--- Text for analysis Enclosed Below ---
Saturday, November 30, 2013

Throwing Muses - Purgatory/Paradise

Throwing Muses - Purgatory/Paradise


Looking at the running times of each track on Purgatory/Paradise, a third of which hover around the one minute mark, it could be a film score. In a very real way, it's is the soundtrack to the last ten years in the lives of Kristin Hersh, Bernard Georges and Dave Narcizo, the book that comes with it being a treatment for the script.

Throwing Muses have always been an example to other bands; they had a whole scene built around them in the mid 80s, and when they settled into the mid 90s alt-rock scene, a scene they had a big hand in creating, they settled near the top. Another decade after that, Kristin Hersh became a pioneer of crowdfunding for music. The better part of another decade later, Purgatory/Paradise sets an example that not many are likely to follow, albeit the same one being set this year by a number of veterans, including My Bloody Valentine, Richard Thompson and Wire: how to make a great rock album in the early 10s.
--- End of Enclosed Text for analysis ---
▶ **Required tasks**:
1) According to the Purgatory/Paradise review, what share of the album's tracks hover around the one minute mark?
2) Decide whether each of these statements agrees with the Purgatory/Paradise review, answering yes or no and quoting the words that settle it: (a) a book comes with Purgatory/Paradise; (b) Throwing Muses had a whole scene built around them in the mid 90s; (c) Wire is named among the veterans setting the same example this year.
--- Provided data Enclosed Below ---
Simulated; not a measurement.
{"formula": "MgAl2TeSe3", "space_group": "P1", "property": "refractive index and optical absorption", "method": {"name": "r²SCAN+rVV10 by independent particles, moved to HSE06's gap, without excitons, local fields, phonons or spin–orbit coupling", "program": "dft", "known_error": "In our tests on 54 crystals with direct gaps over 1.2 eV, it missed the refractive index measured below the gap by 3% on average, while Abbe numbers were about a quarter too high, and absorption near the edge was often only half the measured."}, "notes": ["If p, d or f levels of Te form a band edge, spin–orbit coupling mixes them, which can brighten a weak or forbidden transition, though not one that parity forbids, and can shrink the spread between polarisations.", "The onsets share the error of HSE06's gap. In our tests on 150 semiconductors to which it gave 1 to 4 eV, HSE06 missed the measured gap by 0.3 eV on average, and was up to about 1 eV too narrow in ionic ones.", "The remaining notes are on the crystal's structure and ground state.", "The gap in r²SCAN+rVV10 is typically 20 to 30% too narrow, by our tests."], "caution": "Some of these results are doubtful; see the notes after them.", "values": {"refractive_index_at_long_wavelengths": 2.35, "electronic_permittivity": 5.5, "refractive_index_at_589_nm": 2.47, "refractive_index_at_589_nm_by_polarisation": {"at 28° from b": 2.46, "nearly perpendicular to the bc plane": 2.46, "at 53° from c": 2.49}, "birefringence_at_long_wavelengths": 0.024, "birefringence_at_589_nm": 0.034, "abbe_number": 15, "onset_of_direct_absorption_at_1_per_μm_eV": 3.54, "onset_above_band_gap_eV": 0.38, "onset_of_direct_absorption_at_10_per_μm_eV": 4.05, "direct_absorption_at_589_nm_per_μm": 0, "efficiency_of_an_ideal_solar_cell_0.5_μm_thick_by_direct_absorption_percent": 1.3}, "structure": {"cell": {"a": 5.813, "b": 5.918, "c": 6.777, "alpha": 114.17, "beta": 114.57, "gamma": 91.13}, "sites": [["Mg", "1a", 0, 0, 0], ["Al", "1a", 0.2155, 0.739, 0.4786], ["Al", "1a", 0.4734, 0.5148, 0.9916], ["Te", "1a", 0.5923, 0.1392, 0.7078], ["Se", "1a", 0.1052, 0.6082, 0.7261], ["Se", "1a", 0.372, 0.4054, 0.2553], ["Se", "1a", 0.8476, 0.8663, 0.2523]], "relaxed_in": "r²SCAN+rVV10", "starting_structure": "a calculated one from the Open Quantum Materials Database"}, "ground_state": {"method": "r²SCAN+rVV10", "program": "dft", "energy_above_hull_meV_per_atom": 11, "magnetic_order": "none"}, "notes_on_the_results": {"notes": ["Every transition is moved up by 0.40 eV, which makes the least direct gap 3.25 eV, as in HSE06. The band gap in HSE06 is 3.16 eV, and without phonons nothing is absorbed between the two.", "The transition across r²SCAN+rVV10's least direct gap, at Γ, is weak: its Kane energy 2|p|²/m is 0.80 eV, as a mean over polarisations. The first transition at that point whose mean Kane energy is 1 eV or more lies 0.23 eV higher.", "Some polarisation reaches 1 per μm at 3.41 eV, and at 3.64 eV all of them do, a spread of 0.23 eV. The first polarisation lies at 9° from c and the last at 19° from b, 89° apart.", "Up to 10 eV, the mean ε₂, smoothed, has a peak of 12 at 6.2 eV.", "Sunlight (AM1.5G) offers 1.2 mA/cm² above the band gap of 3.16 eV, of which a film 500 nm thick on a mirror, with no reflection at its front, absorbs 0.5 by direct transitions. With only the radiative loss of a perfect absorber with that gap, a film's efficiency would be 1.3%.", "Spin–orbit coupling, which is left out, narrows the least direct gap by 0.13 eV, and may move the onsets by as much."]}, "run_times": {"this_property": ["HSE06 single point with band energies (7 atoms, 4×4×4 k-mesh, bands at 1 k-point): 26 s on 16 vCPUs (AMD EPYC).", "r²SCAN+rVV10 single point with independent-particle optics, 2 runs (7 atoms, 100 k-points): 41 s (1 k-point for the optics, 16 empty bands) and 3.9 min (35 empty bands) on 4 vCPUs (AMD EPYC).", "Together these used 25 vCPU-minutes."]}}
--- End of Enclosed Provided data ---
--- Provided data Enclosed Below ---
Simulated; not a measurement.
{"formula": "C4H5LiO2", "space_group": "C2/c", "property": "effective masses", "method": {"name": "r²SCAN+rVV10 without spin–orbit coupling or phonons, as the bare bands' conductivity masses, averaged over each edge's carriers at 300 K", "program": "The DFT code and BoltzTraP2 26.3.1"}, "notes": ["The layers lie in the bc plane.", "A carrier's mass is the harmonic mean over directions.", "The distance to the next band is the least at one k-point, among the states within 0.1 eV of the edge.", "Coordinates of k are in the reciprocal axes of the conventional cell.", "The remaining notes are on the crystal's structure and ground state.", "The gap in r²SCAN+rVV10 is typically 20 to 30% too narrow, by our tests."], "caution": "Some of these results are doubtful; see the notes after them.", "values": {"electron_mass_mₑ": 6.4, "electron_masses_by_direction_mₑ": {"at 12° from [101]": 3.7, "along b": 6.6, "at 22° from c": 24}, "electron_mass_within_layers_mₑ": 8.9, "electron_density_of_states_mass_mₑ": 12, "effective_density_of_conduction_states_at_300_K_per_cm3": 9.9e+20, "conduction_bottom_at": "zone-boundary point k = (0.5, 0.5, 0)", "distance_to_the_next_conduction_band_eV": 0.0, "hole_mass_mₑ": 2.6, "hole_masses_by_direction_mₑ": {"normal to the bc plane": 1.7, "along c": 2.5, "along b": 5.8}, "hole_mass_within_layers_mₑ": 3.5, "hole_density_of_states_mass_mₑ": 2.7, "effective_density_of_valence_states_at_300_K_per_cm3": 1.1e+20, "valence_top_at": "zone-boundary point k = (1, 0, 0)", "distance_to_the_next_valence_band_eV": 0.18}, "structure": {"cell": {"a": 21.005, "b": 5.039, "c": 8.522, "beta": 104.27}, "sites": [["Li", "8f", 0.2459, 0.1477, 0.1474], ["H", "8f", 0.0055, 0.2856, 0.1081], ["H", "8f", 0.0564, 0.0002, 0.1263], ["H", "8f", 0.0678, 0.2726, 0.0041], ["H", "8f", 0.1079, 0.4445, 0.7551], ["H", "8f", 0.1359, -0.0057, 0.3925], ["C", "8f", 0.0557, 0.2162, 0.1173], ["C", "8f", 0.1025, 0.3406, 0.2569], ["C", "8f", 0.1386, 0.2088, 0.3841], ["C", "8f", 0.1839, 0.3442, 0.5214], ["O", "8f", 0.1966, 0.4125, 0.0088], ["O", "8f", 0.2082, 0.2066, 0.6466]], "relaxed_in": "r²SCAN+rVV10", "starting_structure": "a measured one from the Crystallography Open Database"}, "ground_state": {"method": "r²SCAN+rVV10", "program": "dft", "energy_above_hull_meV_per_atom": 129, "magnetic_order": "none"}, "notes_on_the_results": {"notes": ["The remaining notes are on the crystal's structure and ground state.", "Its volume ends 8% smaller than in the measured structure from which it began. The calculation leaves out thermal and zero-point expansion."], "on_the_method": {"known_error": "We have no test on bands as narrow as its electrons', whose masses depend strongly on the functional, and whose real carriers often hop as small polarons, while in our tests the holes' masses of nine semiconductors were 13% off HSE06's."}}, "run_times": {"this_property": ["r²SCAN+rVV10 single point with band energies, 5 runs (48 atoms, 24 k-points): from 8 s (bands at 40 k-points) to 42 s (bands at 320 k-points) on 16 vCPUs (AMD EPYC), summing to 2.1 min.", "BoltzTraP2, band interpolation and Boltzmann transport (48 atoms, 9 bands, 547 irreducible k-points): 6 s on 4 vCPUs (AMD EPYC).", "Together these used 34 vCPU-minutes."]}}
--- End of Enclosed Provided data ---
▶ **Results in order**:
1) A third of them.

2)
(a) Yes: "the book that comes with it"
(b) No: "they had a whole scene built around them in the mid 80s"
(c) Yes: "the same one being set this year by a number of veterans, including My Bloody Valentine, Richard Thompson and Wire"